▶ Task requirements:
Answer these questions from the text on apriori train below.
1. Where is the data read from if no data file is supplied?
2. What does a lift below 1 indicate?
3. How is the result saved if the output filename has the .rds extension?

▶ Text section:
───

8.5 apriori train

UNDER DEVELOPMENT 20211217

ml train apriori [options] [file.csv]
     -c <0-1>      --confidence=<0-1>   Minimum confidence threshold.
                   --id=<name>          The id column name.
     -o <file>     --output=<file>      Save itemsets to .csv or .rds file.
     -s <0-1>      --support=<0-1>      Minimum support threshold.

Input file is a two column csv file. One column is the basket id and the other is an item in that basket. The item column can have any name. If no data file is supplied the data is read from stdin, often as part of a pipeline. An example input data file might be:

id,item
u1234567,comp1234
u1234567,comp2345
u1234567,comp3456
u1234567,comp4567
u1234568,comp1234
u1234568,comp4567
...

Output to stdout (by default) is a row for each association rule, together with a number of measures of the quality of the rule:

$ ml train apriori mcomp.csv
rule,support,confidence,coverage,lift,count
comp1234:comp2345=>comp4567,0.6,1.0,0.6,1.4,6
...

The count for a rule A=>B is the number of transactions that contain the items in A and B. The support is the proportion of transactions that contain A and B (i.e., the count over the total number of transactions in the dataset). The confidence is the probability of B being in a transaction whenever A is in then transaction (i.e., the count over the total number of transactions that contain A). The coverage is the proportion of transactions that contain A. The lift is a measure of the correlation between A and B. If it is 1 then there is no correlation. Above 1 is a positive correlation and below 1 is a negative correlation.

As with itemsets, the output can be saved to a named csv file using --output= (or -o), with the argument being a filename including the .csv extension. If the filename extension is instead .rds then the result is saved as a single object in the named file.

ml train apriori -o rules.csv mcomp.csv
ml train apriori -o rules.rds mcomp.csv

Other options are similar to itemsets with the addition of --confidence (-c) as a minimum threshold for the confidence of the rules that we are interested in.

───

▶ Data extract:
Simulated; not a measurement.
{"formula": "Na4Mn3PaSe8", "space_group": "R-3m", "property": "relaxed structure and formation energy", "method": {"name": "r²SCAN", "program": "dft", "known_error": "On compounds of Pa to Cm in our tests, with or without rVV10, it missed over 50 measured formation enthalpies by 0.07 to 0.08 eV per atom and 147 volumes by 2.2% on average. Its competing phases and elements may have used any of our builds. Put on one zero, their energies agreed within 0.13 meV per atom in nine of ten, but about one magnetic run in fifty ended in another state."}, "notes": ["A learned potential took the relaxation's first steps, and DFT finished it. No distortion of lower symmetry was looked for, except any that an order of spins or orbitals brings, so the crystal may be unstable against one.", "The values with spin–orbit coupling rest on a further run, with no atom moved and the spins started along c. All the others leave it out. With Pa to Cm we haven't tested the coupling's effect on the formation energy against measurement, and it can differ much between functionals and between programs.", "The hull is built from a list of measured and predicted phases of these elements, in the same method. Most of those were relaxed by a learned potential and then loosely by DFT, which in a few left the potential's cell as it was.", "In our tests the cohesive energies of 22 transition metals missed by 0.4 eV per atom on average, and a compound carries its elements' errors in proportion.", "In our tests the cohesive energies of Th to Cm missed by up to 1 eV per atom.", "The states at the Fermi level are averaged over about 0.1 eV.", "A label such as Na1 counts that element's sites, in the structure's order.", "Our list of phases has no other structure of this formula, so none was compared.", "Few compounds of Pa have been made, so a missing competing phase is likelier than usual.", "Protactinium has no stable isotope, so this crystal is radioactive.", "Without a U, r²SCAN can turn an insulating sulfide or selenide with moments into a metal, as r²SCAN did GaV₄S₈ in our tests, though most such metals had no gap in HSE06 either.", "r²SCAN can give a metal moments that are too large, or that the real one lacks, and can choose the wrong order."], "caution": "Some of these results are doubtful; see the notes after them.", "structure": {"cell": {"a": 7.856, "c": 20.789}, "sites": [["Na", "3a", 0, 0, 0], ["Na", "9e", 0.5, 0, 0], ["Mn", "9d", 0.5, 0, 0.5], ["Pa", "3b", 0, 0, 0.5], ["Se", "6c", 0, 0, 0.2324], ["Se", "18h", 0.1646, 0.8354, 0.0915]], "relaxed_in": "r²SCAN", "before_relaxation": {"source": "a calculated one from the Alexandria database", "space_group": "R-3m", "cell": {"a": 7.862, "c": 21.012}, "sites": [["Na", "3a", 0, 0, 0], ["Na", "9e", 0.5, 0, 0], ["Mn", "9d", 0.5, 0, 0.5], ["Pa", "3b", 0, 0, 0.5], ["Se", "6c", 0, 0, 0.2317], ["Se", "18h", 0.1631, 0.8369, 0.0928]]}}, "values": {"formation_energy_eV_per_atom": -1.248, "energy_above_hull_meV_per_atom": 17, "cohesive_energy_eV_per_atom": 3.78, "band_gap_eV": 0.0, "states_at_fermi_level_per_eV_per_atom": 0.2, "unenhanced_sommerfeld_coefficient_mJ_per_K2_per_mol_of_atoms": 0.48, "density_g_per_cm3": 5.02, "volume_Å3_per_atom": 23.15, "magnetic_order": "ferromagnetic", "kind_of_order_is_decided_in_this_method": false, "net_moment_μB_per_formula_unit": 14.0, "formation_energy_with_spin_orbit_eV_per_atom": -1.252, "band_gap_with_spin_orbit_eV": 0.0, "states_at_fermi_level_with_spin_orbit_per_eV_per_atom": 0.21, "dimensions_of_bonding": 3, "is_polar": false, "nearest_neighbours_Å": {"Mn–Se": 2.65, "Pa–Se": 2.78, "Na–Se": 2.94}, "neighbours": {"Na1": "6 Se at 2.94 Å [NaSe₆ octahedron, angles 83 to 97°]", "Na2": "6 Se (4 at 2.97 and 2 at 3.09 Å) [NaSe₆ octahedron, angles 81 to 99°]", "Mn": "6 Se (2 at 2.65 and 4 at 2.74 Å) [MnSe₆ octahedron, angles 86 to 94°]", "Pa": "6 Se at 2.78 Å [PaSe₆ octahedron]", "Se1": "3 Mn at 2.65 Å and 3 Na at 3.09 Å", "Se2": "2 Mn at 2.74 Å, 1 Pa at 2.78 Å and 3 Na (1 at 2.94 and 2 at 2.97 Å)"}, "shortest_distances_of_other_pairs_Å": {"Na–Na": 3.93, "Mn–Mn": 3.93, "Mn–Pa": 3.93}, "lowest_mixture_of_other_formulas": [{"formula": "Na3PaSe4", "space_group": "P2/c", "share_of_atoms": 0.5, "formation_energy_eV_per_atom": -1.55, "structure_is_by_analogy": true}, {"formula": "NaMn2Se3", "space_group": "P-3m1", "share_of_atoms": 0.375, "formation_energy_eV_per_atom": -0.992, "structure_is_by_analogy": true}, {"formula": "MnSe", "space_group": "F-43m", "share_of_atoms": 0.125, "formation_energy_eV_per_atom": -0.94, "structure_is_from": "the Materials Project"}], "energy_above_that_mixture_meV_per_atom": 17}, "notes_on_the_results": {"notes": ["Through its 6 Se, Na1 shares edges with 6 Na and 6 Mn, and corners with 6 Pa. Through its 6 Se, Na2 shares edges with 6 Na, 4 Mn and 2 Pa, and corners with 6 Mn. Through its 6 Se, Mn shares edges with 6 Na, 4 Mn and 2 Pa, and corners with 6 Na. Through its 6 Se, Pa shares edges with 6 Na and 6 Mn, and corners with 6 Na.", "The formation energy is relative to bcc Na, antiferromagnetic δ-Mn (lower in r²SCAN than its usual form), tetragonal Pa and trigonal Se.", "The MnSe in the mixture lies 40 meV per atom below its usual form, which is in space group Fm-3m (COD 1541251).", "The magnetic order is undecided, since the lowest states are too close to rank with confidence.", "Its Fermi level lies about 0.2 eV below a gap of about 0.7 eV, with 1 hole between them for every 16 atoms."]}, "run_times": {"relaxation_and_ground_state": ["The learned potential PET-OMat, first guess at the structure, which DFT may not use (16 atoms): 10 s on 4 vCPUs (AMD EPYC).", "r²SCAN single point (16 atoms, 3×3×3 k-mesh, spin-polarised): 39 s on 4 vCPUs (Intel Xeon).", "r²SCAN single point, 10 runs (spin-polarised): from 10 s (16 atoms, 5×5×5 k-mesh, light settings) to 2.0 min (32 atoms, 392 k-points) on 16 vCPUs, summing to 7.0 min.", "r²SCAN relaxation (16 atoms, 5×5×5 k-mesh, spin-polarised, 6 steps): 24 s on 16 vCPUs (Intel Xeon).", "r²SCAN single point with band energies, 2 runs (16 atoms, 784 k-points, spin-polarised): 62 s (bands at 14 k-points) and 84 s (bands at 90 k-points) on 16 vCPUs (Intel Xeon).", "r²SCAN single point with density of states (16 atoms, 4×4×4 k-mesh, 8×8×8 k-mesh for the density of states, spin-polarised): 28 s on 16 vCPUs (Intel Xeon).", "r²SCAN+SOC single point with density of states (16 atoms, 4×4×4 k-mesh, 8×8×8 k-mesh for the density of states): 2.2 min on 16 vCPUs (Intel Xeon).", "Together these used 3.4 vCPU-hours."]}}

───

▶ Output for this task:
1. The data is read from stdin.
2. A lift below 1 indicates a negative correlation between A and B in a rule A=>B.
3. The result is saved as a single object in the named file.